New Findings on Student Multitasking with Mobile Devices and Student Success
This paper investigates the influence of university student multitasking on their learning success, defined as students’ learning satisfaction and performance.
Most research on student multitasking finds student multitasking problematic. However, this research is generally from 2010. Yet, today’s students are known to be digital natives and they have a different, more positive, relationship with mobile technologies. Based on the old findings, most instructors ban mobile technology use during instruction, and design their online courses without regard for the mobile technology use that happens regardless of their ban. This study investigates whether today’s instructors and learning management system interface designers should take into account multitasking with mobile technologies.
A quasi-experimental design was used in this study. Data were collected from 117 students across two sections of an introductory Management Information Systems class taught by the first author. We took multiple approaches and steps to control for confounding factors and to increase the internal validity of the study. We used a control group as a comparison group, we used a pre-test, we controlled for selection bias, and we tested for demographic differences between groups.
With this paper, we explicated the relationship between multitasking and learning success. We defined learning success as learning performance and learning satisfaction. Contrary to the literature, we found that multitasking involving IT texting does not decrease students’ learning performance. An explanation of this change is the change in the student population, and the digital nativeness between 2010s and 2020 and beyond.
Our study showed that multitasking involving IT texting does not decrease students’ performance in class compared to not multitasking. Secondly, our study showed that, overall, multitasking reduced the students’ learning satisfaction despite the literature suggesting otherwise. We found that attitude towards multitasking moderated the relationship between multitasking and learning satisfaction as follows. Individuals who had a positive attitude towards multitasking had high learning satisfaction with multitasking. However, individuals who had positive attitude toward multitasking did not necessarily have higher learning performance.

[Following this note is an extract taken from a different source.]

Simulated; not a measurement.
{"material": "amorphous Y₂O₃", "defect": "Ga in place of Y", "method": "These results are calculated by density functional theory, in the hybrid HSE06 unless a key names another functional. The film is modelled by 6 periodic cells, with no surface, which were chosen from 12 for a low energy and a wide gap. First the learned potential PET-MAD-S 1.6 quenched them from the melt at about 600 K/ps, with springs to keep hot anions from pairing. r²SCAN then aged each by keeping whichever of over 100 local disturbances lowered it, and r²SCAN+rVV10 relaxed it to zero stress. Plain r²SCAN then relaxed its atoms once more. Each site is a random Y atom of a cell. The film only relaxes about the defect, and isn't melted or annealed with it, so an impurity that was there during growth may be bonded otherwise. Our plane-wave PAW DFT code relaxed each charge at fixed volume and spin, first in r²SCAN (500 eV) from distorted starts and from the neighbouring charges' structures, and then in HSE06 (450 eV) from the best of those, at the k-point (¼, ¼, ¼), with Γ too for the band edges. Spin–orbit coupling and zero-point motion are left out. Charged cells have Kumagai and Oba's correction, and vertical levels that of Gake et al., both in our own code, with the film's dielectric constants from perturbation theory in r²SCAN, at Γ in one to three of its cells.", "known_error": "In our tests, mostly on vacancies, H and main-group guests in oxides and nitrides, a site's thermodynamic level in HSE06 moved by 0.05 eV in VASP at the same structures (root mean square), by 0.2 in a cell four times as large, and by 0.2 with 60% more starts, which moved a mean of six sites by 0.1. Most hardly moved, and a few by 1 eV or more. Those starts moved HSE06's vertical levels by 0.4 eV, and formation energies in both HSE06 and r²SCAN by 0.2, apart from two sites in Si₃N₄. Where we compared them, HSE06's gaps of such cells lay from about 1.5 eV under measured ones (SiO₂ and AlN) to about 1 over (Nb₂O₅), so whether a level near an edge is in a real film's gap isn't settled.", "check_against_measurements": "In HSE06, eleven vertical levels in amorphous oxides were 0.9 eV from measured absorption, photoemission and detrapping energies (root mean square), which misses our bar of 0.6, though an absorption also has the attraction that these leave out. The error in a change was 1.2 eV, against 2.1 for predicting none. HSE06's thermodynamic levels in two silicate glasses failed against redox potentials in melts: under 80% of pairs were in order, and changes were worse than predicting none. A melt compensates each charge and these cells don't, and the errors follow the defect's charge, by about 1 eV for each unit.", "definitions": "A level is the Fermi level at which two relaxed charges are equal in energy, whatever barrier lies between them. A vertical level keeps the atoms of its first charge, and has no attraction between electron and hole. Each method's edges are its own highest filled and lowest empty levels of the same cell with nothing added. They can be tail states, and they and the film's own traps can lie on the miscoordinated atoms that a fast quench leaves. U is the level at which a charge gains an electron less that at which it loses one. It is given only at sites where every carrier is on or beside the defect, and the spin on the Ga changes in both steps with no bond between anions made or broken, so its mean needn't be the difference of the mean levels. A carrier counts as spread if under about half of it lies in a sphere of 15 atoms' volume. So small a cell can't hold a shallow, hydrogen-like state. A state with no unpaired electron is spin-restricted. Each method has its own state of each charge, which is the lowest that it found, except that one with a spread carrier has to be 0.7 eV lower to count, and one with a carrier trapped elsewhere 0.5 eV. Charges that weren't tried can be lower, as the film itself can trap further carriers. A bond is any contact within 0.45 Å of the covalent radii's sum that no third atom bridges at over 80°. Formation energies have the Fermi level at the method's own valence edge, and exchange atoms with α-Ga and hcp Y. They leave out what the glass itself gained, where undoing the defect shows a gain. If the Ga held all the change, its formal valence would be the charge plus 3. An atom's spin or share is that in its Voronoi cell.", "charges_tried": ["+1", "0", "−1", "−2"], "site": "5 of 6", "place_angstrom": [5.09, 10.95, 1.5], "bonds_of_the_Y_that_was_there_in_r2scan": "O at 2.23, O at 2.25, O at 2.27, O at 2.28, O at 2.29, O at 2.42 Å", "the_host_cells_atoms_by_number_of_bonds_in_r2scan": {"O": {"3": 5, "4": 52, "5": 5, "6": 1}, "Y": {"5": 7, "6": 26, "7": 9}}, "structure_before_relaxing_made_from_the_r2scan_host": {"lattice_angstrom": [[11.606, -0.071, -0.115], [-0.07, 11.748, 0.019], [-0.113, 0.019, 11.492]], "positions_angstrom": {"O1": [10.02, 11.46, 0.29], "O2": [5.83, 6.68, 4.53], "O3": [5.12, 6.99, 0.14], "O4": [5.86, 2.16, 5.34], "O5": [7.75, 8.79, 0.05], "O6": [5.95, 8.96, 6.65], "O7": [10.16, 11.5, 8.87], "O8": [7.33, 9.49, 8.81], "O9": [3.07, 3.75, 8.38], "O10": [5.1, 6.6, 9.06], "O11": [9.35, 2.87, 2.49], "O12": [8.07, 8.99, 4.51], "O13": [7.64, 5.45, 11.16], "O14": [9.3, 3.18, 8.11], "O15": [1.24, 4.76, 2.59], "O16": [7.51, 0.63, 9.1], "O17": [7.93, 6.79, 2.24], "O18": [1.16, 11.25, 11.47], "O19": [6.03, 9.17, 2.44], "O20": [0.23, 3.73, 6.17], "O21": [3.71, 4.1, 11.32], "O22": [0.75, 6.33, 7.71], "O23": [4.55, 1.02, 8.85], "O24": [3.56, 6.6, 2.32], "O25": [1.36, 7.39, 4.32], "O26": [1.28, 2.33, 0.4], "O27": [5.48, 4.69, 6.63], "O28": [10.47, 6.17, 4.54], "O29": [8.05, 6.95, 6.63], "O30": [3.5, 7.1, 6.79], "O31": [1.9, 6.81, 10.3], "O32": [2.93, 2.12, 5.91], "O33": [4.46, 9.83, 8.83], "O34": [0.55, 2.98, 9.22], "O35": [1.55, 0.53, 8.9], "O36": [5.76, 4.65, 2.21], "O37": [11.71, 2.28, 3.41], "O38": [7.71, 11.38, 6.36], "O39": [3.32, 11.13, 2.91], "O40": [9.93, 2.49, 11.21], "O41": [8.01, 4.54, 4.17], "O42": [1.34, 8.44, 1.75], "O43": [7.36, 2.76, 0.34], "O44": [10.38, 8.77, 10.64], "O45": [3.64, 4.59, 4.29], "O46": [10.52, 8.72, 7.36], "O47": [6.99, 11.58, 0.38], "O48": [9.33, 1.84, 5.33], "O49": [1.23, 9.65, 5.9], "O50": [4.47, 11.13, 6.07], "O51": [4.02, 9.57, 11.51], "O52": [10.23, 5.37, 1.35], "O53": [5.89, 11.7, 3.49], "O54": [3.1, 2.28, 2.96], "O55": [11.45, 0.51, 6.31], "O56": [3.75, 8.88, 4.64], "O57": [10.14, 8.36, 1.98], "O58": [1.7, 9.36, 8.74], "O59": [6.21, 3.4, 9.33], "O60": [-1.37, 5.92, 9.82], "O61": [0.49, 11.15, 2.89], "O62": [3.98, 0.79, 0.1], "O63": [8.89, 11.62, 3.09], "Y64": [11.05, 4.48, 8.16], "Y65": [1.29, 2.04, 7.31], "Y66": [5.9, 6.76, 6.98], "Y67": [10.87, 0.44, 4.15], "Y68": [3.0, 7.7, 0.5], "Y69": [3.5, 4.34, 1.99], "Y70": [5.75, 9.66, 4.62], "Y71": [9.14, 1.1, 7.5], "Y72": [5.92, 11.11, 7.82], "Y73": [2.93, 10.94, 10.0], "Y74": [8.73, 1.19, 1.16], "Y75": [2.66, 2.59, 10.25], "Y76": [8.31, 9.07, 6.86], "Y77": [11.31, 3.44, 1.38], "Y78": [1.81, 3.44, 4.46], "Y79": [5.71, 8.55, 10.22], "Y80": [5.97, 1.46, 10.52], "Y81": [1.9, 9.57, 3.72], "Y82": [8.55, 10.51, 10.28], "Y83": [10.03, 3.69, 4.56], "Y84": [9.22, 7.06, 0.11], "Y85": [4.16, 0.9, 4.5], "Y86": [3.44, 6.72, 4.57], "Y87": [11.41, 0.99, 10.36], "Y88": [11.44, 9.84, 0.88], "Y89": [5.53, 5.09, 10.64], "Y90": [0.03, 6.72, 2.7], "Y91": [8.31, 6.74, 4.47], "Y92": [8.25, 9.46, 2.32], "Y93": [2.88, 5.96, 8.52], "Y94": [5.84, 4.29, 4.56], "Y95": [0.21, 10.6, 7.73], "Y96": [4.86, 2.85, 7.46], "Y97": [8.44, 3.7, 10.05], "Y98": [0.1, 7.53, 6.05], "Y99": [5.78, 7.0, 2.2], "Y100": [7.98, 4.49, 1.81], "Y101": [2.11, 0.73, 1.7], "Y102": [7.55, 0.89, 4.58], "Y103": [3.33, 9.3, 6.91], "Y104": [0.04, 7.68, 9.42], "Ga105": [5.09, 10.95, 1.5]}}, "gap_in_hse06_ev": 5.01, "gap_in_r2scan_ev": 3.98, "levels": [{"charges": "+1/0", "above_valence_edge_in_hse06_ev": 0.59, "below_conduction_edge_in_hse06_ev": 4.42, "above_valence_edge_in_r2scan_ev": -0.12, "notes_on_hse06": ["Here the spin changes on the atoms beside the Ga, and hardly on the Ga itself."]}, {"charges": "0/−1", "above_valence_edge_in_hse06_ev": 4.56, "below_conduction_edge_in_hse06_ev": 0.45, "above_valence_edge_in_r2scan_ev": 3.72}, {"charges": "−1/−2", "above_valence_edge_in_hse06_ev": 3.75, "below_conduction_edge_in_hse06_ev": 1.26, "above_valence_edge_in_r2scan_ev": 3.06}, {"charges": "0/−2", "above_valence_edge_in_hse06_ev": 4.16, "below_conduction_edge_in_hse06_ev": 0.85, "above_valence_edge_in_r2scan_ev": 3.39}], "vertical_levels": [{"from_charge": "+1", "to_charge": "0", "above_valence_edge_in_hse06_ev": 2.3, "below_conduction_edge_in_hse06_ev": 2.71}, {"from_charge": "−1", "to_charge": "0", "above_valence_edge_in_hse06_ev": 2.5, "below_conduction_edge_in_hse06_ev": 2.51}, {"from_charge": "−1", "to_charge": "−2", "above_valence_edge_in_hse06_ev": 5.2, "below_conduction_edge_in_hse06_ev": -0.19, "notes_on_hse06": ["Here it lies within the conduction band."]}, {"from_charge": "−2", "to_charge": "−1", "above_valence_edge_in_hse06_ev": 2.21, "below_conduction_edge_in_hse06_ev": 2.8}], "u_by_charge_in_hse06_ev": {"−1": -0.81}, "states_in_hse06": [{"charge": "+1", "unpaired_electrons": 1, "carriers": "on or beside the defect", "lowest_of_the_charges_tried_at_fermi_levels": "below 0.59 eV", "formation_energy_in_r2scan_ev": 4.97, "correction_included_in_hse06_ev": -0.04, "bonds_of_the_added_Ga": "O at 1.86, O at 1.89, O at 1.93, O at 1.95, O at 2.21 Å", "atoms_with_most_spin": [{"atom": "O47", "spin": 0.75, "from_the_added_atom_angstrom": 1.9, "bonds": "Ga at 1.95, Y at 2.50, Y at 2.54 Å"}, {"atom": "O53", "spin": 0.16, "from_the_added_atom_angstrom": 2.2, "bonds": "Y at 2.15, Ga at 2.21, Y at 2.31, Y at 2.32 Å"}, {"atom": "O16", "spin": 0.11, "from_the_added_atom_angstrom": 4.3, "bonds": "Y at 2.15, Y at 2.26, Y at 2.50 Å"}], "other_minima": [{"uncorrected_energy_over_this_in_hse06_ev": -0.08, "unpaired_electrons": 1, "carriers": "some trapped elsewhere in the film"}], "unpaired_electrons_tried_in_either_method": [1], "starts": {"HSE06": 3, "r²SCAN": 9}, "largest_force_ev_per_angstrom": 0.027, "relaxed_positions_of_atoms_that_moved_over_0.15_angstrom": {"O8": [7.39, 9.35, 8.8], "O16": [7.28, 0.19, 9.91], "O21": [3.6, 4.28, 11.31], "O23": [4.74, 0.98, 8.71], "O38": [7.8, 11.5, 6.55], "O39": [3.46, 11.03, 2.72], "O47": [6.47, 11.62, 1.05], "O51": [4.11, 9.76, 11.67], "O62": [3.7, 1.07, -0.18], "Y71": [9.44, 1.18, 7.29], "Y75": [2.49, 2.77, 10.29], "Y80": [5.73, 1.48, 10.66], "Y82": [8.77, 10.31, 10.16], "Y97": [8.32, 3.59, 10.06], "Y101": [2.24, 0.71, 1.56], "Ga105": [5.0, 10.55, 1.75]}}, {"charge": "0", "unpaired_electrons": 0, "lowest_of_the_charges_tried_at_fermi_levels": "above 0.59 eV and below 4.16 eV", "formation_energy_in_r2scan_ev": 4.85, "bonds_of_the_added_Ga": "O at 1.89, O at 1.91, O at 1.95, O at 2.01, O at 2.19 Å", "unpaired_electrons_tried_in_either_method": [0], "starts": {"HSE06": 2, "r²SCAN": 11}, "largest_force_ev_per_angstrom": 0.025, "relaxed_positions_of_atoms_that_moved_over_0.15_angstrom": {"O13": [7.7, 5.28, 11.1], "O16": [7.61, 0.9, 9.25], "O21": [3.52, 4.42, 11.3], "O23": [4.67, 0.9, 8.73], "O31": [2.02, 7.05, 10.28], "O34": [0.45, 3.09, 9.26], "O37": [11.6, 2.4, 3.49], "O39": [3.53, 11.03, 2.66], "O43": [7.22, 2.63, 0.41], "O47": [6.56, 11.54, 0.68], "O51": [4.13, 9.8, 11.62], "O58": [1.74, 9.51, 8.65], "O59": [5.94, 3.36, 9.46], "O60": [-1.21, 6.15, 9.88], "O62": [3.72, 1.13, -0.18], "Y64": [10.95, 4.61, 8.25], "Y68": [3.08, 7.86, 0.53], "Y74": [8.6, 1.1, 1.17], "Y75": [2.49, 2.83, 10.31], "Y79": [5.76, 8.69, 10.28], "Y80": [5.76, 1.37, 10.64], "Y82": [8.84, 10.31, 10.17], "Y97": [8.18, 3.33, 10.01], "Y101": [2.29, 0.7, 1.54], "Y104": [0.16, 7.82, 9.41], "Ga105": [5.17, 10.68, 1.67]}}, {"charge": "−1", "unpaired_electrons": 1, "carriers": "on or beside the defect", "formation_energy_in_r2scan_ev": 8.56, "correction_included_in_hse06_ev": 0.19, "bonds_of_the_added_Ga": "O at 1.92, O at 1.96, O at 2.10, O at 2.18 Å", "atoms_with_most_spin": [{"atom": "Ga105", "spin": 0.5}], "unpaired_electrons_tried_in_either_method": [1], "starts": {"HSE06": 1, "r²SCAN": 18}, "largest_force_ev_per_angstrom": 0.016, "relaxed_positions_of_atoms_that_moved_over_0.15_angstrom": {"O3": [5.18, 7.14, 0.19], "O5": [7.86, 8.69, 0.0], "O8": [7.37, 9.65, 8.8], "O13": [7.71, 5.26, 11.08], "O16": [7.44, 1.18, 8.87], "O21": [3.47, 4.5, 11.3], "O23": [4.61, 0.88, 8.77], "O27": [5.62, 4.62, 6.67], "O31": [2.0, 7.06, 10.27], "O39": [3.4, 11.03, 2.84], "O43": [7.24, 2.6, 0.42], "O47": [7.31, 11.5, -0.04], "O51": [4.04, 9.75, 11.6], "O55": [11.54, 0.6, 6.2], "O58": [1.73, 9.52, 8.64], "O59": [5.85, 3.38, 9.54], "O60": [-1.21, 6.17, 9.86], "O62": [3.73, 1.17, -0.18], "Y64": [10.98, 4.62, 8.25], "Y73": [2.95, 11.08, 9.92], "Y75": [2.55, 2.85, 10.31], "Y79": [5.76, 8.73, 10.32], "Y80": [5.81, 1.3, 10.68], "Y82": [8.76, 10.38, 10.29], "Y84": [9.31, 6.96, 0.02], "Y95": [0.22, 10.72, 7.64], "Y97": [8.14, 3.32, 9.93], "Y101": [2.31, 0.71, 1.54], "Y104": [0.15, 7.86, 9.4], "Ga105": [5.0, 10.71, 1.75]}}, {"charge": "−2", "unpaired_electrons": 0, "carriers": "on or beside the defect", "lowest_of_the_charges_tried_at_fermi_levels": "above 4.16 eV", "formation_energy_in_r2scan_ev": 11.62, "correction_included_in_hse06_ev": 0.56, "bonds_of_the_added_Ga": "O at 2.02, O at 2.06, O at 2.23, Y at 3.31 Å", "other_minima": [{"uncorrected_energy_over_this_in_hse06_ev": 0.98, "unpaired_electrons": 2, "carriers": "some trapped elsewhere in the film"}], "unpaired_electrons_tried_in_either_method": [0, 2], "starts": {"HSE06": 2, "r²SCAN": 22}, "largest_force_ev_per_angstrom": 0.023, "relaxed_positions_of_atoms_that_moved_over_0.15_angstrom": {"O3": [5.2, 7.11, 0.21], "O5": [7.86, 8.67, 0.01], "O8": [7.37, 9.66, 8.8], "O13": [7.7, 5.25, 11.09], "O16": [7.43, 1.25, 8.82], "O21": [3.47, 4.53, 11.34], "O23": [4.64, 0.87, 8.78], "O27": [5.63, 4.63, 6.71], "O31": [1.93, 6.95, 10.24], "O43": [7.23, 2.59, 0.43], "O47": [7.38, 11.54, -0.13], "O51": [3.85, 9.54, 11.32], "O53": [5.9, 11.62, 3.64], "O55": [11.54, 0.59, 6.19], "O58": [1.72, 9.49, 8.62], "O59": [5.83, 3.37, 9.57], "O60": [-1.23, 6.16, 9.84], "O62": [3.68, 1.22, -0.26], "Y64": [10.98, 4.62, 8.25], "Y75": [2.52, 2.9, 10.34], "Y79": [5.69, 8.73, 10.31], "Y80": [5.78, 1.27, 10.73], "Y82": [8.76, 10.35, 10.29], "Y84": [9.3, 6.95, 0.02], "Y89": [5.51, 5.19, 10.76], "Y96": [4.9, 2.81, 7.61], "Y97": [8.12, 3.29, 9.93], "Y101": [2.42, 0.69, 1.52], "Y104": [0.13, 7.84, 9.38], "Ga105": [5.2, 11.03, 1.84]}}]}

We would recommend both instructors and the designers of learning management systems to take mobile multitasking into consideration while designing courses and course interfaces, rather than banning multitasking, and assuming that the students do not do it. Furthermore, we recommend including multitasking into relevant courses such as Management Information Systems courses to make students aware of their own multitasking behavior and their results.
We recommend that future studies investigate multitasking with different instruction methods, especially studies that make students aware of their multitasking behavior and its outcomes will be useful for next generations.
This paper investigates the role of mobile multitasking on learning performance. Since mobile technologies are ubiquitous and their use in multitasking is common, their use in multitasking affects societal performance.
Studies that replicate our research with larger and more diverse samples are needed. Future research could explore research-based experiential teaching methods, similar to this study.